There are a few posts published on this forum already that address this topic in one way or another which I give the reference to below. But first, let me elaborate more on domain_userid
and network_userid
.
The domain_userid
is a UUID which is generated by the Javascript tracker and stored in a (first party) cookie. Because it’s stored in a cookie, it’s not 100% perfect. If a user deletes their cookies, or the cookie expires, a new domain_userid
will be generated (which will make them look like a new user). Also, if the user visits from another browser or computer, it will look like this is a totally different user.
The network_userid
is set as a third party cookie ID and applicable to Clojure collector (set against the domain of the collector). It is typically used when site visitors need to be uniquely identified across multiple different domains (e.g. on a content or ad network). In a nutshell, the Clojure Collector receives events from the Snowplow JavaScript tracker, sets/updates a third-party user tracking cookie, and returns the pixel to the client. The ID in this third-party user tracking cookie is stored in the network_userid
field in Snowplow events. However, many browsers block 3rd party cookies by default (e.g. Safari & Firefox).

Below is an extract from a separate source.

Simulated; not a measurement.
{"formula": "Mn2Co4Sn2C", "space_group": "I4/mmm", "property": "relaxed structure and formation energy", "method": {"name": "r²SCAN", "program": "dft", "known_error": "On magnetic metals in our tests, it missed measured formation enthalpies by 0.08 eV per atom and volumes by 2% on average. Its competing phases and elements may have used any of our builds. Put on one zero, their energies agreed within 0.13 meV per atom in nine of ten, but about one magnetic run in fifty ended in another state."}, "notes": ["A learned potential took the relaxation's first steps, and DFT finished it. No distortion of lower symmetry was looked for, except any that an order of spins or orbitals brings, so the crystal may be unstable against one.", "The values with spin–orbit coupling rest on a further run, with no atom moved and the spins started along c. All the others leave it out.", "The hull is built from a list of measured and predicted phases of these elements, in the same method. Most of those were relaxed by a learned potential and then loosely by DFT, which in a few left the potential's cell as it was.", "In our tests the cohesive energies of 22 transition metals missed by 0.4 eV per atom on average, and a compound carries its elements' errors in proportion.", "The states at the Fermi level are averaged over about 0.1 eV.", "Our list of phases has no other structure of this formula, so none was compared.", "r²SCAN puts the magnetic metals Cr, Fe and Co too low in energy beside many of their compounds, so one that has been made can seem unstable, most of all where that element is among its competing phases. In our tests, the formation energies of CoSb, Co₂P, Zr₂Co, HfCo₂, FeGe, FeSi and Cr₃Si lay about 0.1 to 0.2 eV per atom above measured ones, but those of Pt's alloys with Cr or Fe (CrPt₃, FePt, FePt₃ and Fe₃Pt) lay about as far below. r²SCAN puts grey tin, the reference for Sn, about 0.1 eV per atom too far below white tin, the metal (against the real difference in Mehl et al., arXiv:2010.07168). So a metal's formation energy can be about 0.1 eV too high for each Sn atom, as our fit to measured intermetallics also finds, with a wide scatter. That changes its energy above the hull only where elemental Sn is a competing phase.", "r²SCAN can give a metal moments that are too large, or that the real one lacks, and can choose the wrong order."], "caution": "Some of these results are doubtful; see the notes after them.", "structure": {"cell": {"a": 5.678, "c": 7.011}, "sites": [["Mn", "4e", 0, 0, 0.291], ["Co", "8h", 0.2388, 0.2388, 0], ["Sn", "4d", 0, 0.5, 0.25], ["C", "2a", 0, 0, 0]], "relaxed_in": "r²SCAN", "before_relaxation": {"source": "a calculated one from the Alexandria database", "space_group": "I4/mmm", "cell": {"a": 5.615, "c": 7.176}, "sites": [["Mn", "4e", 0, 0, 0.2787], ["Co", "8h", 0.2429, 0.2429, 0], ["Sn", "4d", 0, 0.5, 0.25], ["C", "2a", 0, 0, 0]]}}, "values": {"formation_energy_eV_per_atom": -0.016, "energy_above_hull_meV_per_atom": 101, "cohesive_energy_eV_per_atom": 4.4, "band_gap_eV": 0.0, "states_at_fermi_level_per_eV_per_atom": 0.52, "unenhanced_sommerfeld_coefficient_mJ_per_K2_per_mol_of_atoms": 1.22, "density_g_per_cm3": 8.74, "volume_Å3_per_atom": 12.56, "magnetic_order": "antiferromagnetic", "kind_of_order_is_decided_in_this_method": false, "net_moment_μB_per_formula_unit": 0.0, "formation_energy_with_spin_orbit_eV_per_atom": -0.015, "band_gap_with_spin_orbit_eV": 0.0, "states_at_fermi_level_with_spin_orbit_per_eV_per_atom": 0.51, "dimensions_of_bonding": 3, "is_polar": false, "nearest_neighbours_Å": {"Co–C": 1.92, "Mn–C": 2.04, "Co–Sn": 2.67}, "neighbours": {"Mn": "1 C at 2.04 Å, 8 Co (4 at 2.56 and 4 at 2.80 Å), 4 Sn at 2.85 Å and 1 Mn at 2.93 Å", "Co": "1 C at 1.92 Å, 4 Mn (2 at 2.56 and 2 at 2.80 Å), 4 Sn at 2.67 Å and 2 Co at 2.71 Å", "Sn": "8 Co at 2.67 Å and 4 Mn at 2.85 Å [cuboctahedron]", "C": "4 Co at 1.92 Å and 2 Mn at 2.04 Å [CCo₄Mn₂ octahedron]"}, "shortest_distances_of_other_pairs_Å": {"Sn–Sn": 3.51}, "lowest_mixture_of_other_formulas": [{"formula": "Co2MnSn", "space_group": "Fm-3m", "share_of_atoms": 0.889, "formation_energy_eV_per_atom": -0.132, "structure_is_from": "the Materials Project"}, {"formula": "C", "share_of_atoms": 0.111}], "energy_above_that_mixture_meV_per_atom": 101}, "notes_on_the_results": {"notes": ["The formation energy is relative to antiferromagnetic δ-Mn (lower in r²SCAN than its usual form), ferromagnetic fcc Co (lower in r²SCAN than its usual form), grey Sn and graphite.", "The magnetic order is undecided, since the lowest states are too close to rank with confidence."]}, "run_times": {"relaxation_and_ground_state": ["The learned potential PET-OMat, first guess at the structure, which DFT may not use (9 atoms): 8 s on 4 vCPUs (AMD EPYC).", "r²SCAN single point, 11 runs (9 atoms, spin-polarised): from 15 s to 54 s (both of those: 384 k-points, light settings) on 4 vCPUs, summing to 5.0 min.", "r²SCAN single point, 16 runs (spin-polarised): from 6 s to 30 s (both of those: 18 atoms, 192 k-points, light settings) on 16 vCPUs, summing to 3.6 min.", "r²SCAN relaxation, 4 runs (spin-polarised): from 9 s (9 atoms, 7×7×7 k-mesh, 8 steps) to 34 s (18 atoms, 192 k-points, 10 steps) on 16 vCPUs, summing to 82 s.", "r²SCAN single point with band energies (18 atoms, 360 k-points, bands at 113 k-points, spin-polarised): 27 s on 16 vCPUs (AMD EPYC).", "r²SCAN single point with density of states (18 atoms, 100 k-points, 800-point k-mesh for the density of states, spin-polarised): 17 s on 16 vCPUs (AMD EPYC).", "r²SCAN+SOC single point with density of states (18 atoms, 100 k-points, 800-point k-mesh for the density of states): 58 s on 16 vCPUs (AMD EPYC).", "Together these used 2.1 vCPU-hours."]}}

The IP address is also not a reliable identifier because a single user can have many IP addresses and many users can have the same one (e.g. one office) - it’s mainly used for the geo IP lookup and as a possible input in an identity stitching process (see below).

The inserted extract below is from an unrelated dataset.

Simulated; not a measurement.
{"formula": "Zr3CoAs2", "space_group": "Pnma", "property": "electric field gradients and quadrupole couplings", "method": {"name": "r²SCAN", "program": "dft", "known_error": "In our tests on 74 crystals, none a known magnet or with a U, 83 quadrupole couplings lay typically 10% from the measured ones, but small ones can be far off, and in four salts with nearly degenerate d orbitals Fe's Mössbauer splittings were mostly 1.6 to 3 times too large."}, "notes": ["The gradients are for atoms at rest. Vzz is the tensor's principal value of largest size. A coupling is the size of eQVzz/h, for the isotope's tabulated quadrupole moment Q (Stone, IAEA, INDC(NDS)-0833, 2021). A site's number counts its element's sites in the structure's order.", "The gradients are those of the magnetic state, whose order, uneven filling of the orbitals or slight distortion can give a site a gradient or an asymmetry that the structure's symmetry forbids. Where it makes a site's atoms differ, the largest is given. An NQR line leaves out the hyperfine field of that order, which would split it.", "The remaining notes are on the crystal's structure and ground state.", "r²SCAN puts the magnetic metals Cr, Fe and Co too low in energy beside many of their compounds, so one that has been made can seem unstable, most of all where that element is among its competing phases.", "r²SCAN can give a metal moments that are too large, or that the real one lacks, and can choose the wrong order."], "caution": "Some of these results are doubtful; see the notes after them.", "values": {"sites": {"Zr1": {"Vzz_1e21_V_per_m2": -3.58, "asymmetry": 0.13, "isotope": "91Zr", "quadrupole_coupling_size_MHz": 15.2, "highest_NQR_line_MHz": 4.55}, "Zr2": {"Vzz_1e21_V_per_m2": 9.84, "asymmetry": 0.09, "isotope": "91Zr", "quadrupole_coupling_size_MHz": 41.9, "highest_NQR_line_MHz": 12.5}, "Zr3": {"Vzz_1e21_V_per_m2": 1.65, "asymmetry": 0.28, "isotope": "91Zr", "quadrupole_coupling_size_MHz": 7.02, "highest_NQR_line_MHz": 2.08}, "Co": {"Vzz_1e21_V_per_m2": -2.61, "asymmetry": 0.78, "isotope": "59Co", "quadrupole_coupling_size_MHz": 26.5, "highest_NQR_line_MHz": 5.32}, "As1": {"Vzz_1e21_V_per_m2": 4.78, "asymmetry": 0.59, "Vzz_axis": "at 85° to its shortest bond (to Co)", "isotope": "75As", "quadrupole_coupling_size_MHz": 35.9, "highest_NQR_line_MHz": 19.0}, "As2": {"Vzz_1e21_V_per_m2": -0.67, "asymmetry": 0.24, "Vzz_axis": "at 86° to its shortest bond (to Co)", "isotope": "75As", "quadrupole_coupling_size_MHz": 5.05, "highest_NQR_line_MHz": 2.55}}}, "structure": {"cell": {"a": 10.776, "b": 3.793, "c": 10.554}, "sites": [["Zr", "4c", 0.0506, 0.25, 0.1209], ["Zr", "4c", 0.2188, 0.25, 0.7923], ["Zr", "4c", 0.3808, 0.25, 0.0592], ["Co", "4c", 0.1289, 0.25, 0.3721], ["As", "4c", 0.3101, 0.25, 0.4984], ["As", "4c", 0.4818, 0.25, 0.8087]], "relaxed_in": "r²SCAN", "starting_structure": "a calculated one from the Alexandria database"}, "ground_state": {"method": "r²SCAN", "program": "dft", "energy_above_hull_meV_per_atom": 38, "magnetic_order": "antiferromagnetic"}, "notes_on_the_results": {"notes": ["By Löwdin's projections, As1's p orbital along the axis of Vzz holds 1.30 electrons, and the two across it 1.30 each on average; As2's p orbital along the axis of Vzz holds 1.30 electrons, and the two across it 1.29 each on average. These counts move charge from anions to cations, so they compare only between sites with like neighbours, and to about 0.03 electron. In our tests an imbalance of under 0.2 electron followed the gradient poorly.", "At Zr1, Zr2, Zr3 and Co, a coarser mesh of k-points may change the gradient by up to a quarter, or by 0.04 × 10²¹ V/m² where it is small."]}, "run_times": {"this_property": ["r²SCAN single point with electric field gradients, 2 runs (48 atoms, spin-polarised): 4.1 min (72 k-points) and 17 min (126 k-points) on 16 vCPUs (Intel Xeon).", "r²SCAN single point (48 atoms, 120 k-points, spin-polarised): 7.3 min on 16 vCPUs (AMD EPYC).", "Together these used 7.6 vCPU-hours."]}}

That’s why we provide additional identifiers. For example, the user_id
, the user_fingerprint
(aka browser fingerprint), and perhaps the user_ipaddress
.
The user_fingerprint
is generated once with each page load unless the user explicitly calls the setUserFingerprint
method. It takes the useragent, the string dimensions and colour depth, the timezone, the existence of session storage and local storage, and the list of plugins as inputs and uses the murmurhash function to convert those into the final fingerprint.
You can have a process in SQL that creates a map/graph between different identifiers. For example, if a user logs in into different browsers, you’ll see the same user_id
appear on 2 different domain_userid
. The same can happen if cookies are deleted. It’s then a reasonable assumption that all events belonging to these 2 domain_userid
actually belong to the same user_id
(even the events where the user_id
is not set, e.g. when the user is not logged in). This is what we call the identity stitching process.

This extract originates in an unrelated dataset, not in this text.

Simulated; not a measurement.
{"fragment": "Mo(CO)2(NO)", "formula": "MoC2NO3", "face": "Mo(110)", "about": "Part of a network of reactions for the thermal atomic layer deposition of Mo on itself. The slab was cut from the crystal at rev-vdW-DF2's lattice (a = 3.149 Å), and is 6.7 Å thick, with its lowest 50% of atoms held. In rev-vdW-DF2's tests of this slab with Cl, CO and an adatom, a finer k-mesh than the energies' moved an energy of adsorption by up to 0.03 eV (1.5%), a wider cell (where the site was the same) by 0.02 eV (0.8%), and more held layers by 0.02 eV (0.9%), where the percentages are of those energies' mean size. ", "method": "Plane-wave PAW DFT. rev-vdW-DF2 made the structures and vibrations, from starts that learned potentials proposed, and r²SCAN+rVV10, optB88-vdW and RPBE are single points on those structures. optB88-vdW is close kin to rev-vdW-DF2, so their agreement shows little, and RPBE has no dispersion, so it binds large fragments too weakly. A star marks what is adsorbed. Each fragment is alone in its cell on a clean face, where a film that grows is crowded and rough. Energies are electronic, with no zero-point energy unless they say so. The slab is Mo64, with its lowest 32 atoms held, in a cell of 1.12 nm² by 22.5 Å, with a dipole correction. Its k-mesh is 2×2 shifted for structures and 3×3 for energies, which are extrapolated from a Gaussian smearing of 0.2 eV. Each energy had a search for lower electronic states. rev-vdW-DF2's also tested for a magnet, and the other methods have spin only where it found one. Free molecules and solids were relaxed in rev-vdW-DF2 too, in cells and meshes of their own, and each method has one cutoff for them and the slab. Atoms count as bonded within 1.22 times the sum of their covalent radii plus 0.1 Å, and hollows of different stacking aren't told apart.", "search": "The learned potential PET-MAD relaxed 112 starts, which were made by docking it at random sites. It then tried 96 changes to the lowest. Another learned potential relaxed 144 more starts. DFT relaxed 5 of the proposed structures.", "known_errors": ["Against 9 binding energies of H, O and small molecules on Ru, Rh and Ir, derived from measurements, the mean absolute error was 0.33 eV (29% of the mean size) in rev-vdW-DF2, 0.49 (43%) in r²SCAN+rVV10, 0.33 (29%) in optB88-vdW and 0.29 (25%) in RPBE. In rev-vdW-DF2, all of them were too strong. RPBE's error is mostly that of NH₃ and two alkanes, which it binds too weakly or not at all. In rev-vdW-DF2, 7 differences between them of over 0.2 eV (0.61 on average) were 25% off, and 100% had the right sign. So rev-vdW-DF2 missed our pass mark (0.2 eV and 25%, with differences under 50% off and 85% right in sign). Trends between faces are barely tested. No measured case had a halogen, a precursor or a large ligand, or was on Mo or a compound.", "In all 26 whole reactions that were checked against tabulated enthalpies (of metal halides, carbonyls and RuO₄), all four methods put the way from the gaseous precursor to the film too far uphill, by a mean 1.6 to 1.9 eV a molecule (47% to 57% of the mean size). Their spread doesn't show this error, and how it's shared among the steps is unknown.", "A random 75 early fragments were searched again, about three times as hard and from another seed. In rev-vdW-DF2 that found a state over 0.1 eV lower (3% of a mean formation energy) in 6 of them, by at most 0.8 eV. The larger ones among them had had about 50 to 65 starts on PET-MAD, where later ones have 112."], "first_starts_that_became_something_else_on_PET-MAD": {"MoN(CO)2* + O*": 66, "MoN(CO)* + CO* + O*": 7, "Mo(CO)(NO)* + CO*": 3, "MoON(CO)2*": 1}, "formation_energy_eV": {"reaction": "Mo(solid) + 2 CH4(g) + 3 H2O(g) + NH3(g) → Mo(CO)2(NO)* + 8.5 H2(g)", "rev-vdW-DF2": 2.33, "r²SCAN+rVV10": 2.76, "optB88-vdW": 2.14, "RPBE": 4.14, "range": "2.00 eV, 70% of their mean size (0.62 eV without RPBE)", "signs": "agree"}, "in_rev-vdW-DF2": {"bonded": "Mo to 4 Mo; C to 3 Mo (×2); O to 1 Mo; N to 3 Mo; O to 2 Mo", "bonds_to_the_slab_Å": {"Mo1–Mo(s)": [2.58, 2.59, 2.89, 3.12], "C2–Mo(s)": [2.14, 2.29, 2.29], "O3–Mo(s)": [2.1], "C4–Mo(s)": [2.05, 2.33, 2.47], "N6–Mo(s)": [2.01, 2.18, 2.56], "O7–Mo(s)": [2.09, 2.44]}, "own_bonds_Å": {"Mo1–C2": 2.08, "C2–O3": 1.31, "Mo1–C4": 2.39, "Mo1–O5": 2.08, "C4–O5": 1.28, "Mo1–N6": 2.12, "N6–O7": 1.45}, "bader_charge_e": -2.69, "bader_charges_e": {"Mo1": 0.98, "C2": -0.1, "O3": -1.06, "C4": 0.04, "O5": -1.09, "N6": -0.78, "O7": -0.68}, "work_function_eV": {"clean": 4.84, "with_it": 4.87}, "d_band_centre_of_the_bonded_atoms_when_clean_eV": -0.21, "largest_move_of_a_slab_atom_Å": 0.19, "wavenumbers_cm-1": "92 118 151 165 182 209 246 270 293 316 361 368 375 385 433 455 480 544 714 1177 1276", "poses_and_their_eV_above_it_on_the_structures_mesh": [["Mo to 4 Mo; C to 3 Mo (×2); O to 1 Mo; N to 3 Mo; O to 2 Mo", 0.0], ["Mo to 4 Mo; C to 3 Mo (×2); O to 2 Mo (×3); N to 3 Mo", 0.39], ["Mo to 4 Mo; C to 3 Mo (×2); O to 2 Mo (×2); N to 3 Mo; O to 1 Mo", 0.43]], "structure_Å": "Mo1 0.00 0.00 2.02; C2 -2.00 -0.28 1.56; O3 -3.01 -0.88 2.16; C4 -0.18 2.36 1.64; O5 -0.24 1.89 2.84; N6 0.78 -1.89 1.46; O7 1.11 -3.26 1.77; Mo(s) -1.75 1.25 0.09; Mo(s) -0.76 -1.39 -0.01; Mo(s) 1.06 1.25 0.01; Mo(s) 2.05 -1.26 0.04; Mo(s) -3.50 -1.31 0.16; Mo(s) 0.05 3.75 0.16; Mo(s) 0.06 -3.93 0.09; Mo(s) 2.80 -3.91 0.13"}, "doubts": ["Some of these results are doubtful; see the notes after them."], "notes_on_the_results": {"doubts": ["In DFT 2 of its 5 starts didn't stay whole, and the lowest of those became MoN(CO)2* + O*, so this minimum may be a high and short-lived one, whose energy is no guide to how strongly the face binds it."]}, "run_times": ["a search for a fragment's poses with the learned potential PET-MAD (71 atoms): 608 s on 16 vCPUs (AMD EPYC).", "relaxations with a learned potential, and not DFT (71 atoms): 9 s on one shared H100.", "rev-vdW-DF2 relaxation of a slab, 6 runs (64 to 71 atoms): 29 to 257 s each on 16 vCPUs (AMD EPYC).", "rev-vdW-DF2 single point on a slab, with a search for lower electronic states, 3 runs (64 to 71 atoms): 19 to 360 s each on 16 vCPUs (AMD EPYC).", "r²SCAN+rVV10 single point on a slab, with a search for lower electronic states, 2 runs (64 to 71 atoms): 123 to 178 s each on 16 vCPUs (AMD EPYC).", "optB88-vdW single point on a slab, with a search for lower electronic states, 2 runs (64 to 71 atoms): 37 to 61 s each on 16 vCPUs (AMD EPYC).", "RPBE single point on a slab, with a search for lower electronic states, 2 runs (64 to 71 atoms): 32 to 59 s each on 16 vCPUs (AMD EPYC).", "rev-vdW-DF2 force constants of an adsorbate by finite differences in the DFT code, 2 runs (71 atoms): 307 to 445 s each on 16 vCPUs (AMD EPYC)."]}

Yali wrote a good post on this a while back: Identifying users (identity stitching) which should clarify the topic more.
More specifically about the touch attribution models, here the link to Yali’s tutorial: First and last touch attribution models in SQL [tutorial]. You could see that domain_userid
is the identifier used to track marketing touches by users.
Yet another tutorial on campaign tracking is here: Web traffic driven campaign tracking with Snowplow [tutorial]
Hopefully, the above is useful.